Google has developed a new text-to-speech (TTS) system called Tacotron 2 that the company claims is not only better than past systems of its type but is capable of generating speech that is almost indistinguishable from its human counterpart.
Like a lot of the company’s recent breakthroughs, Tacotron 2’s human-like speech capabilities were developed with the help of neural networks.
In contrast to past TTS systems, which the company says used complex linguistic and acoustic markers to help machines generate human speech from text, Google allowed Tacotron 2 to develop its own methodology. The company’s researchers say they trained Tacotron 2 using only speech examples and their corresponding text transcripts.

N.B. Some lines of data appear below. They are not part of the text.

O 9.13 8.907 18.188
O 9.266 1.82 18.265
Ho 2.166 3.894 18.369
Hf 2.514 10.359 18.49
Hf 7.758 3.257 18.561
O 8.395 5.287 18.577
O 6.475 9.266 18.578
O 1.007 5.806 18.781
O 1.337 8.56 18.849
O 6.73 1.425 19.244
O 6.028 3.804 19.499
O 6.177 6.885 19.641
Hf 5.003 8.598 19.829
O 1.035 0.197 19.884
Hf 10.307 1.77 19.936
Hf 4.936 1.939 19.891
O 0.722 3.552 19.921
Hf 9.959 5.23 19.876
Hf 4.848 5.388 19.866
Hf 10.156 8.99 19.899
O 3.913 0.011 20.326
O 3.622 3.527 20.268
O 9.209 7.143 20.293
O 9.037 0.088 20.445
O 8.769 3.445 20.361
O 3.663 7.078 20.402
O 4.871 1.809 22.024
O 10.118 1.806 22.004
O 4.869 5.308 22.023
O 10.119 5.301 22.008
O 4.872 8.803 22.022
O 10.119 8.807 22.006
O 2.343 1.805 22.211
O 7.59 1.802 22.208
O 2.345 5.302 22.214
O 7.59 5.304 22.201
O 2.346 8.807 22.213
O 7.591 8.802 22.198
Hf 3.46 0.056 22.506
Hf 8.707 0.053 22.485
Hf 3.461 3.553 22.509
Hf 8.708 3.554 22.486
Hf 3.462 7.055 22.506
Hf 8.71 7.053 22.486
Hf 0.867 1.803 23.594
Hf 6.126 1.801 23.605
Hf 0.871 5.3 23.596
Hf 6.127 5.303 23.603
Hf 0.87 8.804 23.594
Hf 6.128 8.8 23.601
O 7.274 0.047 24.019
O 2.016 0.054 24.027
O 4.831 0.056 23.977
O 10.075 0.059 23.959
O 2.018 3.551 24.03
O 4.832 3.557 23.983
O 7.275 3.554 24.019
O 10.076 3.553 23.961
O 2.017 7.053 24.023
O 4.831 7.055 23.982
O 7.275 7.053 24.017
O 10.077 7.054 23.96

A slab (Hf24Ho6Mo2O111Si24), relaxed in r2SCAN:
167
Lattice="10.5 0 0 0 10.5 0 0 0 30" pbc="T T F"
O 0.058 4.29 5.291
O 0.013 8.662 5.283
O 9.067 2.102 5.399
O 8.322 10.027 5.361
O 1.52 6.485 5.533
O 8.272 7.332 5.556
O 2.578 8.879 5.622
O 6.614 1.457 5.68
O 2.605 4.09 5.656
O 8.034 4.657 5.753
Si 9.034 8.709 5.932
Si 8.101 0.973 6.035
Si 9.26 3.594 5.959
Si 1.323 4.971 6.03
Si 1.286 8.006 6.011
O 4.821 10.1 6.046
O 4.25 2.17 6.14
O 4.728 7.453 6.177
Si 5.319 1.043 6.536
O 4.949 4.838 6.478
Si 3.943 8.838 6.472
Si 3.852 3.66 6.568
Si 8.076 6.075 6.56
Si 5.199 6.271 7.183
O 6.773 6.34 7.444
O 9.481 3.463 7.577
O 9.29 6.03 7.641
O 1.049 8.034 7.623
O 9.126 8.83 7.557
O 8.233 0.871 7.658
O 1.112 4.947 7.658
O 5.707 0.946 8.126
O 3.523 3.583 8.128
O 3.565 8.89 8.052
Si 10.117 4.784 8.281
O 4.507 6.543 8.63
Si 10.39 8.672 8.559
Si 7.152 0.854 8.877
O 1.491 1.993 8.905
Si 3.58 7.713 9.214
O 0.346 10.091 9.231
Si 2.701 3.074 9.444
O 10.053 7.567 9.639
O 10.414 4.954 9.83
O 2.224 6.97 9.793
O 7.507 10.01 9.751
Si 0.548 1.068 9.888
O 7.159 2.076 9.962
O 9.635 1.829 10.066
O 2.231 4.387 10.325
Si 1.321 5.731 10.369
O 4.367 8.44 10.383
O 3.611 2.309 10.557
Si 8.365 2.012 11.051
Si 9.553 7.221 11.117
Si 7.842 9.646 11.317
O 1.071 0.974 11.428
O 8.449 6.139 11.377
O 4.809 0.252 11.525
O 9.136 8.723 11.622
O 0.494 6.404 11.691
Si 4.948 9.155 11.671
Si 4.168 1.668 11.935
O 6.545 8.902 11.899
O 8.173 0.625 11.974
O 4.579 5.066 12.034
O 8.514 3.072 12.215
Si 1.318 1.517 12.946
O 5.202 2.466 12.894
Ho 9.385 4.946 12.889
O 4.201 8.526 12.916
O 2.961 1.325 13.051
O 0.925 3.124 13.158
Mo 4.753 4.535 13.634
O 8.616 6.746 13.936
O 0.478 0.791 14.119
Ho 8.665 1.496 14.236
O 8.257 9.671 14.166
O 3.446 3.59 14.334
O 6.436 4.406 14.409
O 0.947 5.263 14.748
O 4.234 6.032 14.659
Hf 4.673 8.056 14.729
O 9.458 3.534 14.75
Si 0.602 3.686 14.758
Mo 8.451 8.15 14.978
Ho 4.537 1.613 15.068
O 6.641 7.695 15.398
O 4.835 9.953 15.383
O 6.817 1.846 15.548
O 10.201 8.046 15.529
O 2.802 8.251 15.506
O 1.304 2.83 15.915
Ho 2.465 6.092 16.13
O 9.352 0.841 16.241
Hf 6.586 3.799 16.379
Hf 0.826 0.911 16.527
O 3.025 0.925 16.592
O 4.797 3.212 16.77
O 4.576 7.533 17.013
O 8.274 8.569 17.039
Hf 3.539 9.464 16.984
Ho 7.563 0.774 17.484
O 7 5.567 17.464
Hf 10.263 7.832 17.542
O 1.252 9.6 17.535
Hf 6.456 7.627 17.594
O 7.779 2.995 17.83
O 2.188 4.743 17.814
O 5.768 9.827 17.937
O 1.571 7.154 18.026
Ho 3.023 2.777 18.246
O 1.005 1.797 18.306
O 9.765 6.027 18.302
Hf 8.368 4.615 18.901
O 9.101 0.375 19.03
O 3.505 9.203 19
Hf 1.161 5.42 19.399
O 10.12 8.489 19.448
O 4.281 1.524 19.493
O 7.1 7.863 19.462
O 10.106 3.773 19.557
Hf 1.641 8.937 19.593
Hf 4.958 10.332 19.916
Hf 10.316 1.734 19.964
Hf 8.37 9.225 20.093
O 6.908 0.223 20.329
O 2.308 4.032 20.308
O 1.219 0.182 20.471
O 7.346 4.355 20.479
O 1.947 7.192 20.55
O 8.854 1.641 21.528
O 3.786 10.01 21.663
O 0.789 2.224 21.774
O 0.544 5.49 21.83
O 8.735 6.56 21.959
O 8.907 9.391 22.015
O 5.318 5.774 22.075
O 6.222 9.149 22.157
Hf 1.826 3.943 22.321
Hf 6.81 4.256 22.342
Hf 7.252 0.494 22.424
Hf 2.111 0.598 22.356
O 6.115 2.334 22.497
Hf 1.717 7.205 22.578
O 1.26 9.174 22.693
O 3.138 2.494 22.848
Hf 7.389 7.678 23.104
Hf 9.809 2.179 23.267
O 2.754 5.4 23.327
O 8.443 3.674 23.388
Hf 9.598 5.487 23.484
Hf 4.597 9.314 23.559
Hf 9.982 9.458 23.725
O 7.32 5.75 23.79
O 3.301 7.728 23.785
O 8.632 0.636 23.932
O 0.63 0.73 23.877
Hf 4.724 2.085 23.93
O 0.405 3.868 23.909
Hf 4.608 5.987 23.89
O 5.916 0.395 24.05
O 0.181 7.147 23.97
O 3.402 0.377 24.089
O 5.686 7.7 24.323
O 5.055 4.035 24.404
O 8.448 8.436 24.497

Essentially, what makes Tacotron 2 stand out is that whereas past systems depended on tools developed by human researchers to help them translate text into speech, Google allowed its system to develop its own rules and methodologies.
According to Quartz‘s Dave Gershgorn, in practice the system works by first translating text into a spectrogram — that is, it creates a visual representation of the sounds the words make. The system then reads the spectrogram to generate the correct audio elements.
Google has uploaded audio examples to showcase Tacotron 2’s capabilities. In short, what’s on display is impressive.
The system is able to parse homonyms, as well as change its inflection to suite a sentence’s punctuation. It can even make sense of spelling mistakes.
The company even provides comparative examples to showcase just how good the system is at mimicking human speech. If you listen carefully, you can spot the difference between the human voice and the computer-generated voices by listening to the cadence of their speech. There’s a machine-like precision to Tacotron 2’s speech that’s missing from its human counterpart — but it’s an impressive mimic nonetheless.